David, 20: “It gives me freedom”
For verbal communication, David uses a Liberator communication device, which he controls with his eye movements. It has a Bluetooth adaptor, so it lets him use any PC or Mac by sending commands through the Liberator.
“It was just the best feeling when I learnt to use it – it took me a couple of weeks. Communicating with people was very difficult before.”
He also has an ACTIV controller in the headrest of his chair in his bedroom, which means he can control his TV, Blu-Ray and music players.
“Technology is very important because it enables me to communicate and be more independent, which gives me freedom.”
Shaun, 20: “It means I can do more”
Shaun uses a Liberator communication aid with a head switch. The device scrolls through different rows and columns on a screen, and then he hits the buttons if he wants to create a message. He can also control things in his bedroom with it such as, open and close the door, curtains and windows, as well as his TV.
“I find it easy, but it took a couple of months to learn. It was life-changing – it means I can do more things. Before, I found communication with people was hard if they did not know me. It has changed my life for the better.”
Dominique, 22: “I wouldn’t be able to talk to my family on Facebook”
Dominique uses a joystick to move a mouse pointer and then clicks the switch with her head rather than the mouse button.
“It’s easy to learn, but it can take a long time to get used to – it took me about three weeks before I was nine out of ten!
It was weird because it was new, but it is very important. It lets me use a computer, and communicate in shops, on transport, in restaurants and pubs. I talk to my family on Facebook every day, and without my technology I wouldn’t be able to use Facebook.”
Cameron, 19: “I can produce my best work”
Cameron drives his wheelchair with a joystick. When using a computer he uses a different joystick, a touch screen and a large keyboard.
“It takes a bit of getting used to, but I am a very, very determined individual who will not stop until the task is completed to my own expectations! It took a fair few weeks, but I continued to push myself. It was a strange sensation – it’s kind of like when you play your first game of wheelchair basketball, because you have to use your strength to propel an object, only it’s a touch screen or keyboard rather than a ball.
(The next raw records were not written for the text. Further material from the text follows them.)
Some typical values of the band gap are 0 eV for Ti5Ge3, 1.83 eV for Rb2Ag2GeSe4, 2.46 eV for K4GeSe4, 1.65 eV for germanium monosulfide (GeS), 2.6 eV for Mn0.55Zn0.45GeN2, 4.65 eV for Li2GeTeO6, 1.64 eV for TaIrGe, 0.75 eV for Mg2Ge0.4Si0.6, 0 eV for scandium digermanide and 0 eV for Ba3Ir4Ge16.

As measured, ZnSe (approximate value) is found to have an ionisation energy of 6.7 eV. FeSi2 (Cmce, film, β, n-type epitaxial film) was studied experimentally, and its ionisation energy equals 4.71 eV. As measured, SiO2 is found to have an ionisation energy of 9.4 eV. As measured, ZnO (valence band maximum relative to vacuum) is found to have an ionisation energy of 7.47 eV. As measured, CuO is found to have an ionisation energy of 5.3 eV. As measured, CdTe (film, sintered nanocrystal film, surface in air) is found to have an ionisation energy of 5.23 eV. Cu3BiS3 was studied experimentally, and its ionisation energy equals 4.98 eV. Nb2O5 was studied experimentally, and its ionisation energy equals 7.79 eV. As measured, GaP ((100) face, cleaned and annealed surface) is found to have an ionisation energy of 5.65 eV. Cs3Sb (sum of gap and electron affinity) was studied experimentally, and its ionisation energy equals 2 eV. As measured, MoTe2 ((0001) face) is found to have an ionisation energy of 4.9 eV.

Experiment gives ZnCl2 a heat of fusion of 10 kJ/mol.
Values from experiment

According to lab measurements, CaAl2Si2O8 has a melting point of 1830 K.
Laboratory data

formula	Vickers hardness (lab-measured) [kgf/mm²]
Ti0.75Al0.25N (film, as-deposited coating on cemented carbide)	2500
Cr2N (hexagonal)	1570
As2S3 (orpiment)	38
Mo0.97Nb0.03Si2 (I4/mmm, polycrystal, C11b, 1 at.% Nb alloy)	729
WC (P-6m2, (0001) face, α-WC, 84 g load)	1970
Ba8Pd3Ge42.5 (Pm-3n, clathrate-I)	520
Al2O3 (bulk alumina)	2045
Co77.5Si12.5B10 (amorphous, melt-spun wire)	1140
Os	350
CaSO4(H2O)2 (gypsum, approximate value)	60
WC (P-6m2, (0001) face, α-WC, 100 g load)	1950
TiC (film, hard coating, load 0.05 kgf, mean of reported values)	3100
TaC	1790
MoSi2 (I4/mmm, MoSi2 type (C11b))	1260
Rh0.98V0.02 (polycrystal, as-cast, 1 wt% V)	164
Ba2Ce(CO3)3F (P21/m, kukharenkoite-(Ce), 25 g load, average)	280
(ZrO2)0.97(Y2O3)0.03 (ceramic, tetragonal, pressureless sintered)	1280
Mo0.25V0.25Ti1.5Zr0.5Nb0.25 (bcc)	387.2
CrN (film, 2 um vacuum arc coating on steel)	2000
Cu3As (β (domeykite, hexagonal))	250
Cu3AsS4 (enargite, parallel to cleavage)	272
Si3N4 (microhardness)	1800
AsS (realgar)	56
Pd3SbTe4 (borovskite, 10 g load, natural mineral with minor Bi and Pt)	88.3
Values from experiment

## Na2Se (Fm-3m, anti-fluorite, 298 K)
Experimental results
unit cell: a = 6.83 Å

## TaB2 (P6/mmm, C32 (AlB2 type))
Experimental results
unit cell: a = 3.1 Å, c = 3.23 Å

## MgY (Pm-3m, CsCl type, 298 K)
Experimental results
unit cell: a = 3.79 Å

## Eu2SiO4 (monoclinic, 298 K)
Experimental results
unit cell: a = 5.66 Å, b = 7.1 Å, c = 11.52 Å

## BaTiO3 (orthorhombic, 263 K)
Experimental results
unit cell: a = 5.68 Å, b = 5.67 Å, c = 3.99 Å

## K2Nb3Se6 (P-6m2, powder, KNbSe2 type)
Experimental results
unit cell: a = 3.48 Å, c = 17.04 Å

## ErAl3 (Pm-3m, AuCu3 I type (L1_2))
Experimental results
unit cell: a = 4.21 Å

## KNbO3 (perovskite, cubic or pseudocubic perovskite cell)
Experimental results
unit cell: a = 4.01 Å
By experiment, one obtains for K3CuF6 (α-K3FeF6 type, for Cu, 298 K) an effective paramagnetic moment of 2.8 μB.

Measurements on LiCoPO4 (Pnma, for Co) yield an effective paramagnetic moment of 5.7 μB.

Measurements on Ni3Al (for Ni) yield an effective paramagnetic moment of 1 μB.

Measurements on Fe0.305Pt0.695 (per Fe atom, includes Pt contribution, superparamagnetic clusters, for Fe) yield an effective paramagnetic moment of 8.1 μB.

By experiment, one obtains for HoRh2Si2 (I4/mmm, ThCr2Si2 type, fit above 100 K, for Ho) an effective paramagnetic moment of 10.6 μB.

Measurements on K2OsBr6 (for Os, 298 K) yield an effective paramagnetic moment of 1.55 μB.

By experiment, one obtains for MnSe2 (Pa-3, pyrite, Curie-Weiss fit 200-475 K, for Mn) an effective paramagnetic moment of 5.93 μB.

Measurements on Cs2CoF6 (for Co, 298 K) yield an effective paramagnetic moment of 2.97 μB.

Measurements on Pd (fitted above 1000 K, for Pd) yield an effective paramagnetic moment of 1.82 μB.

By experiment, one obtains for Rb2Ni2O5 (tetragonal, for Ni) an effective paramagnetic moment of 1.7 μB.

By experiment, one obtains for GdB6 (for Gd) an effective paramagnetic moment of 8.01 μB.

Measurements on Pb(Fe0.5Nb0.5)O3 (polycrystal, perovskite, from Curie law above 220 K, for Fe) yield an effective paramagnetic moment of 5.93 μB.

Measurements on PCl4CrOCl4 (for Cr, 298 K) yield an effective paramagnetic moment of 1.91 μB.

By experiment, one obtains for FeS (for Fe) an effective paramagnetic moment of 5.5 μB.

By experiment, one obtains for GdPd2Si2 (I4/mmm, ThCr2Si2 type, for Gd) an effective paramagnetic moment of 8.1 μB.

Measurements on Tb3Al2 (for Tb) yield an effective paramagnetic moment of 10.1 μB.

Measurements on GdTe (for Gd, 100 to 500 K) yield an effective paramagnetic moment of 7.9 μB.

Measurements on CoGa1.5Rh0.5O4 (Fd-3m, spinel, quenched from 1073 K, for Co) yield an effective paramagnetic moment of 4.82 μB.

By experiment, one obtains for La0.8Sr1.2CoO4 (powder, K2NiF4 type, Curie-Weiss fit above 600 K, for Co) an effective paramagnetic moment of 4.14 μB.

By experiment, one obtains for UPd2Al3 (Curie-Weiss fit above 150 K, for U) an effective paramagnetic moment of 3.6 μB.

By experiment, one obtains for Ce (γ, for Ce, 90 to 293 K) an effective paramagnetic moment of 2.58 μB.

Measurements on VCl2(H2O)2 (for V, 298 K) yield an effective paramagnetic moment of 3.24 μB.

Measurements on TbCo2Si2 (I4/mmm, powder, ThCr2Si2 type, for Tb) yield an effective paramagnetic moment of 10.2 μB.

Measurements on Ce (metal, for Ce) yield an effective paramagnetic moment of 2.51 μB.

Values from experiment

Experiment gives V (at 632.8 nm) an extinction coefficient of 3.

Experiment gives Cr5Si3 (film, at 12398 nm, polycrystalline film) an extinction coefficient of 16.

Experiment gives Cr2O3 (film, at 564 nm) an extinction coefficient of 0.23.

Experiments find that Al (at 633 nm) has an extinction coefficient of 7.1.

Experiment gives Pt (at 265 nm) an extinction coefficient of 2.

Experiment gives Al2O3 (film, at 215 nm, 158.6 nm film, homogeneous-film fit) an extinction coefficient of 0.003.

Experiments find that H2O (ice, microwave, centimetre wavelengths, 253 K) has an extinction coefficient of 0.00055.

Experiment gives Sb (at 589 nm, bulk metal) an extinction coefficient of 4.5.

Experiments find that NaCl (at 155 nm) has an extinction coefficient of 1.1.

Experiment gives LiF (film, at 248 nm) an extinction coefficient of 0.001.

Experiments find that Ni (at 400 nm, 298 K) has an extinction coefficient of 2.4.

Experiment gives Mn (at 1937 nm) an extinction coefficient of 6.

Experiments find that Ni (film, at 1611 nm) has an extinction coefficient of 8.

Experiment gives Ti (at 10000 nm, bulk sample) an extinction coefficient of 18.

Experiments find that VO2 (film, at 633 nm, tetragonal rutile-like, metallic phase, above 340 K transition) has an extinction coefficient of 0.6.

Experiments find that Ag (film, at 1000 nm, 298 K) has an extinction coefficient of 6.8.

Experimental results

As measured, N2O5 (solid, 298 K) is found to have a formation enthalpy of -43 kJ/mol.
- Si (concentration 2E19 to 5E19, for Sb): activation energy of diffusion (lab-measured) 4 eV
- Au0.8Ni0.2 (for Au, 1068 to 1223 K): activation energy of diffusion (lab-measured) 1.7 eV
- AuAg (tracer self-diffusion in alloy of approximately 1:1 composition, for Au): activation energy of diffusion (lab-measured) 1.9 eV
- Nb (for O, 423 K): activation energy of diffusion (lab-measured) 1.2 eV
- Bi2O3 (doped with 1% CdO, low-temperature range, for Bi, 873 K): activation energy of diffusion (lab-measured) 0.85 eV
- Si (for Na): activation energy of diffusion (lab-measured) 0.76 eV
- KBr (anion diffusion via vacancy pairs only, from fit to tracer diffusion in divalent-doped crystals, for Br): activation energy of diffusion (lab-measured) 2.6 eV
- Si (amorphous, hydrogenated a-Si:H, approximate, varies with doping and time, for H): activation energy of diffusion (lab-measured) 1.5 eV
What is the band gap of YRS? It has none, as it is a metal. B4Rh4Tm has no band gap: it is a metal. The band gap of Zr75Rh25 is 0 eV, as it is metallic. For HfRh3, the band gap is zero. Ti2Rh is metallic, so its band gap is 0 eV. CeRhSn2 is a metal, with no band gap.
Measured properties

AlSr2Ca4Cu5O13 | measured | unit cell a = 3.845 Å, c = 20.87 Å
(As3Se4)(SbF6) | measured | unit cell a = 6.224 Å, b = 9.564 Å, c = 10.643 Å
Ni3C (hexagonal) | measured | unit cell a = 2.651 Å, c = 4.349 Å
MgDy4S7 (Y5S7 type) | measured | unit cell a = 12.67 Å, b = 3.8 Å, c = 11.45 Å
MgO | measured | unit cell a = 4.204 Å
InPt3 (Pm-3m, Cu3Au type) | measured | unit cell a = 3.99 Å
TaC0.03 (α, cubic, carbon-rich limit of solid solution) | measured | unit cell a = 3.307 Å
La1.875Sr0.125CuO4 (I4/mmm) | measured | unit cell a = 3.778 Å, b = 3.778 Å, c = 13.216 Å
LiLuGeO4 (olivine type) | measured | unit cell a = 11.023 Å, b = 6.231 Å, c = 5.043 Å
Li9Ga3(P2O7)3(PO4)2 (trigonal) | measured | unit cell c = 13.592 Å
ZnP2 (P43212, tetragonal) | measured | unit cell a = 5.08 Å, c = 18.59 Å
InAs (F-43m, zinc blende) | measured | unit cell a = 6.1 Å
Ca3SiO5 (powder, triclinic hatrurite polymorph) | measured | unit cell a = 11.63 Å, b = 14.216 Å, c = 13.69 Å
TiH2 (cubic, 300 K) | measured | unit cell a = 4.475 Å
Ag2FeGeTe4 (orthorhombic) | measured | unit cell a = 8.048 Å, b = 6.668 Å, c = 6.45 Å
Ba5Ta4O15 (Ba5Ta4O15 type) | measured | unit cell a = 5.79 Å, c = 11.75 Å
Mg41Nd5 (I4/m, Mg41Ce5 type) | measured | unit cell c = 10.39 Å
Al4.53Ti0.17Si1.31O9.74 (mullite, 4.2 wt% TiO2) | measured | unit cell a = 7.564 Å, b = 7.701 Å, c = 2.893 Å
Ho (P63/mmc, hcp, 298 K) | measured | unit cell a = 3.58 Å, c = 5.62 Å
SrFCl (P4/nmm, PbFCl type) | measured | unit cell a = 4.126 Å
Gd5Rh3 (P63/mcm, Mn5Si3 type, high-temperature form) | measured | unit cell a = 8.244 Å, c = 6.455 Å
HoBO3 (P63/mmc, hexagonal) | measured | unit cell a = 3.784 Å, c = 8.836 Å
Tb2O3 (monoclinic B-type) | measured | unit cell c = 8.76 Å
Cr23.6Ni46.5Mo29.9 (P phase, orthorhombic) | measured | unit cell a = 9.07 Å, b = 16.98 Å, c = 4.75 Å
KB5O8 (β) | measured | unit cell a = 7.42 Å
VCl3 (hexagonal axes of rhombohedral cell) | measured | unit cell a = 6.012 Å, c = 17.34 Å
OsAsS (arsenopyrite type, 298 K) | measured | unit cell a = 5.94 Å
NiFe2O4 (Fd-3m, spinel, inverse spinel) | measured | unit cell a = 8.353 Å
CuMnO2 (crednerite) | measured | unit cell b = 2.88 Å
MgB3O3(OH)5(H2O)5 (inderite) | measured | unit cell a = 12.026 Å, b = 13.116 Å, c = 6.821 Å
Tl7Pb22As55S108 (heptasartorite) | measured | unit cell a = 29.269 Å, b = 7.877 Å, c = 20.128 Å
Ir4Ge5 (P-4c2, 298 K) | measured | unit cell a = 5.612 Å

KMnCuTe2
Band-gap energy: 0.95 eV

K0.3MoO3
Band-gap energy: 0.15 eV

K4Nb6O17
Band-gap energy: 3.3 eV

KP15
Band-gap energy: 1.8 eV

KFeS2
Band-gap energy: 0.35 eV

K3Ta2S11
Band-gap energy: 2.21 eV

KHg2
Band-gap energy: 0 eV

K3Ta3B2O12
Band-gap energy: 4.0 eV

KThCuS3
Band-gap energy: 2.95 eV

K2HC3N3O3
Band-gap energy: 4.94 eV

Assistive technology helps me complete my college work – without it, my work wouldn’t be as effective. Because I’m at a college where the technology does exist, I find I can produce my work to the best standard I can do.”
Alice, 20: “Every time she uses it, she has a big smile”
Alice has complex learning, visual and communication difficulties, and uses a communication device with a PODD Grid to communicate. It’s an onscreen grid of symbols, and Alice uses a head switch to scan through them and point to the one she wants. She has a speaker in her headrest, and the device reads each symbol out loud. Her assistive technologist, Zak Sly, says:
“Alice has used a PODD book in the past, but before someone had to turn the pages for her – it took a lot longer to get to the words or sentences she needed. She learnt to use the new device in a few weeks and is now building up her skills, using it more and more in her day-to-day activities. When she first got the device, she smiled lots and every time she uses it, she has a big smile.”